• _WORK ORDER_:
Show only those lines of the entries where the string "start" is found.

___ INPUT ___

Calculations on tetragonal RuW₂Ta₂ (space group #139) with hybrid DFT (HSE06) yield a near-Fermi-level density of states (DOS, window half-width ≈ 0.2 eV) of 0.445 states/eV per atom. Calculations on NbTaV (space group Imma) with MACE-MPA-0 (machine-learned potential) yield an E_f of 0.06 eV per atom. Calculations on tetragonal AlNaTe₂ (space group #122) with hybrid DFT (HSE06) (remark: without LO-TO splitting) yield a highest-frequency Γ mode without LO–TO splitting of 332 cm-1. Calculations on Ba3SnS4 (space group Pmm2) with PET-OMAD-S (machine-learned potential) yield a Hill shear modulus of 19.04 GPa, a VRH-averaged elastic modulus E of 49.65 GPa, a VRH Poisson's ratio of 0.304, a polycrystalline longitudinal elastic wave velocity vl of 3.871 km/s, an aggregate shear-wave velocity VS of 2.055 km/s and a θD from elastic constants of 219.2 K. Calculations on rhombohedral CuSiAsS (space group #160) with DFT-PBEsol yield an atomic volume of 18.7 Å³/atom. Calculations on tetragonal Zn₂HgSTe₂ (space group #119) with DFT (r2SCAN) yield a theoretical energy gap of 0.60 eV. Calculations on rhombohedral WNiF₆ (space group #148) with DFT (r2SCAN) yield an atomic volume of 12.7 Å³/atom. With OFR2, we obtain for tetragonal Au₂CaSi₂ (space group #139) an atomic volume of 18.6 Å³/atom. Experiment gives Au2CaSi2 (I4/mmm) a volume of 18.70 Å³/atom (diffraction). Calculations on trigonal ordered Rb₀.₅Na₀.₅ZnSb (space group #164) with DFT-PBEsol yield an E_f of -0.32 eV per atom. Calculations on orthorhombic AuCsSe (space group #63) with WC yield a theoretical direct gap Eg,dir of 1.853 eV. Calculations on KBC (space group P-6m2) with PBEsol+D3(BJ) yield an E_f of 0.11 eV per atom. With AM05, we obtain for monoclinic Sc₆As₂PS₃ (space group #12) a near-Fermi-level density of states (DOS, window half-width ≈ 0.4 eV) of 0.400 states/eV per atom. With r2SCAN+rVV10, we obtain for triclinic TlTeH (space group #2) ((100) plane strained biaxially by -0.8%) (remark: doubtful: the result may have an error that comes from the set-up or the analysis) a minimum optical phonon frequency ω_min at the Γ point (imaginary modes negative) of -56.30 cm-1. With SevenNet-0 (machine-learned potential), we obtain for Cu2Sb-type manganese aluminum germanide (space group #129) (remark: without LO-TO splitting) a highest-frequency Γ mode without LO–TO splitting of 298 cm-1. With DFT-PBEsol, we obtain for orthorhombic CdPb₃SeTe₃ (space group #38) a minimum optical phonon frequency ω_min at the Γ point (imaginary modes negative) of 28.31 cm-1. With DFT (LDA), we obtain for rhombohedral Ba₂BN₂Cl (space group #166) an atomic volume of 22.9 Å³/atom.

Simulation summary

crystal  symmetry  system  theory  result
intermetallic MnOs  Pm-3m  -  r²SCAN  volume 13.4 A^3/atom
lithium manganese germanide (Li2Mn13Ge5)  R3m  -  GGA-PBE  heat of formation -0.09 eV/atom
Cs3V2O5F4  P-1  -  r²SCAN  theoretical energy band gap 2.50 eV
silver bismuth oxide (AgBiO2)  C2/c  -  r²SCAN  volume 18.2 A^3/atom
intermetallic ThAl  Pnma  -  r²SCAN  volume 27.0 A^3/atom
barium chromium oxide (BaCrO3)  I4/mcm  -  r2SCAN linear response, mean field  Néel temperature in the mean-field approximation (linear response) 265 K
intermetallic LiMgAgSn  F-43m  -  r²SCAN  magnetic moment 0.00 μ_B/atom
Cs2AgAuCl6  I4/mmm  -  GGA-PBE  density 4.05 g/cm³; energy relative to competing phases -20 meV/atom; cohesive energy 2.70 eV/atom
intermetallic PdSn  P213  -  r²SCAN  magnetic moment 0.00 μ_B/atom
rubidium nickel sulfide (Rb2Ni3S4)  Fmmm  -  HSE06  theoretical minimum direct energy gap 2.61 eV
sodium lanthanum ruthenium oxide (NaLa2RuO6)  P21/c  -  r2SCAN+rVV10  density 6.29 g/cm³; energy relative to competing phases -41 meV/atom; cohesive energy 6.03 eV/atom
intermetallic Th2Al  I4/mcm  -  r²SCAN  B0 70 GPa
Pb3Bi2Te2Se4  R-3m  -  r2SCAN+rVV10  heat of formation -0.52 eV/atom
francium strontium bismuth arsenide (Fr2Sr2BiAs)  P21/m  -  r2SCAN+rVV10  heat of formation -0.91 eV/atom
TaNbS  P4/nmm  -  r2SCAN+rVV10  density 10.03 g/cm³; energy relative to competing phases 4 meV/atom; cohesive energy 6.85 eV/atom; N(EF) 0.59 per eV per atom
intermetallic Lu3FeOs5  R-3m  -  LDA  largest atom-resolved magnetic moment 1.48 Bohr magnetons; magnetisation μ0M 0.00 T; absolute spin polarisation at the Fermi level 0.0 %; FM stabilisation energy against the most favourable competing order -16 meV per magnetic atom
intermetallic YMnPt  P-62m  temperature: 1200  PET-OMat, by classical dynamics at 300 K  linear thermal expansion coefficient at 300 K from molecular dynamics with a universal interatomic potential 13.9 ppm/K
KSb(AsO4)2  C2/m  -  HSE06  theoretical energy band gap 4.07 eV
SrCa3Sn2  I-42d  -  HSE06  theoretical energy band gap 1.04 eV
K3FeO4 (potassium ferrate(V))  I-42m  -  GGA-PBE  magnetic moment 0.00 μ_B/atom
K3Mo2NF6  I4/mmm  -  r²SCAN  density 3.84 g/cm³; energy relative to competing phases 265 meV/atom; cohesive energy 4.24 eV/atom
titanium vanadium sulfide (TiVS2)  P63/mmc  -  r²SCAN  heat of formation -1.43 eV/atom
RbPdCN  P4mm  -  r2SCAN+rVV10  heat of formation -0.22 eV/atom
MnI2·2H2O  I-4m2  -  r2SCAN+rVV10  magnetic moment 0.00 μ_B/atom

At the CCSD(T)//ωB97X-D3(BJ) level, the gas-phase dissociation SbMe → Sb + CH3 (remark: not checked against measurements) shows a BDE at 0 K of 1.97 eV.
According to PBE0-D3(BJ)//ωB97X-D3(BJ), the removal of one hydrogen atom from an isolated MoH<sub>2</sub>Cl<sub>4</sub> molecule to leave MoHCl<sub>4</sub> (remark: not checked against measurements; the neutral has a lower form) has a BDE at 0 K of 1.41 eV.
At the r2SCAN-D4//ωB97X-D3(BJ) level, the gas-phase dissociation PO → P + O (remark: not checked against measurements) shows a BDE at 0 K of 6.09 eV.
At the r2SCAN-D4//ωB97X-D3(BJ) level, InCl<sub>2</sub>(NH<sub>2</sub>) → InCl<sub>2</sub> + NH<sub>2</sub> (gas phase) (remark: not checked against measurements) shows a BDE at 0 K of 2.69 eV.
Calculated properties

[HSEsol] K10Pt5Cl24 in #123: calculated band-gap energy = 1.7 eV
[DFT-r2SCAN] Ta4Ga3C3 in #164: calculated band-gap energy = 0.0 eV
[DFT-HSE06] LiPrTiO4 in #129 (remark: 4f levels left out): calculated band-gap energy = 4.1 eV
[DFT-r2SCAN] Ba3TiTc2O9 in #38: calculated band-gap energy = 1.4 eV
[DFT-HSE06] lithium aluminum oxide in #227: calculated band-gap energy = 8.3 eV
[GW (G0W0@r2SCAN)] Rb3Pt2Sc3S10 in #8, start: r²SCAN: calculated band-gap energy = 2.7 eV
[DFT-HSE06] Sc2Cl3 in C2/m: calculated band-gap energy = 1.1 eV
[GW (G0W0@r2SCAN)] cinnabar HgTe in P3121, start: r²SCAN: calculated band-gap energy = 1.0 eV; vs experiment: HgTe (zincblende, F-43m): band gap 0.0 eV (298 K, zero-gap, direct)
[r2SCAN+rVV10] nickel(II) fluoride in #162: calculated band-gap energy = 3.1 eV; vs experiment: NiF2 (P42/mnm): band gap 9.0 eV
[DD-r2SCANH with spin-orbit coupling] Zn2(BO3)(OH) in #4: calculated band-gap energy = 7.1 eV; vs experiment: band gap 5.33 eV (powder, 295 K, diffuse reflectance)
[PBE0] CdClF in #129: calculated band-gap energy = 4.6 eV
[DFT-HSE06] Au3AlCl6 in #12: calculated band-gap energy = 3.1 eV
[DFT-PBE] NiRhAs in #129: calculated band-gap energy = 0.0 eV
[r2SCANh] lithium indium selenide in #166: calculated band-gap energy = 1.8 eV; vs experiment: LiInSe2 (Pna21): band gap 2.86 eV
[DFT-HSE06] SrPdO3 in #221: calculated band-gap energy = 0.0 eV
[DFT-HSE06] LaSbSiO6 in #149: calculated band-gap energy = 5.8 eV
[DFT-HSE06] thallium tetrafluoroaluminate in #63: calculated band-gap energy = 5.2 eV
[HSEsol] BiTh3Se4Br in #6: calculated band-gap energy = 0.4 eV
[DFT-HSE06] sulvanite-type copper tantalum selenide in #215: calculated band-gap energy = 2.4 eV; vs experiment: band gap 2.35 eV
[r2SCANh] BaCuSc(CN2)3 in #173: calculated band-gap energy = 3.1 eV
[r2SCANh] CaSnSiO5 in C2/c: calculated band-gap energy = 5.2 eV
[DFT-HSE06] Al7O3N5 in #160: calculated band-gap energy = 3.6 eV
[DFT-HSE06] aluminum arsenate in #109: calculated band-gap energy = 2.9 eV
[DFT-r2SCAN] MnPdBe2 in Fm-3m: calculated band-gap energy = 0.0 eV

___

• _SOLVED EXERCISE_:
[GW (G0W0@r2SCAN)] Rb3Pt2Sc3S10 in #8, start: r²SCAN: calculated band-gap energy = 2.7 eV
[GW (G0W0@r2SCAN)] cinnabar HgTe in P3121, start: r²SCAN: calculated band-gap energy = 1.0 eV; vs experiment: HgTe (zincblende, F-43m): band gap 0.0 eV (298 K, zero-gap, direct)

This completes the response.